I usually will clean trout that I catch in the gulf and save the roe...
I do the same thing they do with putting it into a freezer bag and laying it sideways inside the freezer.. usually about an 1/8 inch layer that I can just break a little peice off once a week or so... I will add this at night after the lights are off jsut before I go to bed. I do not use any kind of binder or additional water.. no grinding neccessary. It pretty much melts as soon as it hits teh water and you can see the individual eggs dispearse all over the tank. You can do the same thing with any fish that has roe freshwater included.
 
Our biggest Charlotte oriental grocery has several different types of dried seaweeds. Anyone know which ones or combinations are best to use, or is there really much difference?
 
Yes, there is a difference. You want unroasted Nori. roasted Nori has most of the beneficial nutrients cooked out of it. Most of the time you will only find unroasted nori at an Asian marketplace. I could only find it in a pack of 100 sheet but it was still like $12.
 
Yes, there is a difference. You want unroasted Nori. roasted Nori has most of the beneficial nutrients cooked out of it. Most of the time you will only find unroasted nori at an Asian marketplace. I could only find it in a pack of 100 sheet but it was still like $12.

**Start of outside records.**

First-principles data

At the HSE06 hybrid DFT level, a slab model of the (10-10) surface of AgTl2VCl6 (about 12 Å thick (on the ordered crystal's own axes), with F for the outermost Cl) shows a maximum site-projected spin moment of 1.545 μ_B.
According to HSE12, a slab model of the (100) surface of potassium manganese fluoride (KMnF3) (about 9 Å thick) (remark: not the ground state) has a maximum site-projected spin moment of 4.461 μ_B.
At the EV93 level, monoclinic CaLa2RuO6 (P21/c) shows a maximum site-projected spin moment of 1.498 μ_B.
According to HISS, the (110) surface plane of monoclinic Y2V2O7 (C2/m) (16.0 Å film) has a maximum site-projected spin moment of 1.468 μ_B.
At the HSE06 hybrid DFT level, the (11-20) surface plane of trigonal BaTaRhO6 (P312) (10.5 Å film) shows a maximum site-projected spin moment of 0.696 μ_B.
According to GGA-PBEsol, the (110) surface plane of cubic VMnAl2 (F-43m) (8.3 Å film) (remark: doubtful) has a maximum site-projected spin moment of 1.974 μ_B.
At the HSE06 hybrid DFT level, the (100) surface of V2TiMoO8 (Cmm2) (9.7 Å film) shows a maximum site-projected spin moment of 1.547 μ_B.
At the GGA-PBEsol level, the (110) surface plane of cubic Fr2NaFeCl6 (Fm-3m) (11.0 Å film) shows a maximum site-projected spin moment of 3.892 μ_B.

What I'm saying there is several different unroasted varieties of seaweed. I'm just wondering if one is better than the other, or our we better to put a variety in

I guess another option is to go ahead and buy several then try them out with several tangs to see what variety they like the best.
 
How can you justify calling this DIY when 14 of the 21 ingredients are prepared. Your basically just mixing all the seperate foods you would normally feed and adding a bit of freash seafood and chemicals. I can get the same benefits from a mush of fresh seafood and a bit of nori or better yet go to the LFS and get a bit of Gracilera and add that to the seafood. DONE and DONE. And then I don't add any of the phospates that normally come with all that pre-packaged stuff.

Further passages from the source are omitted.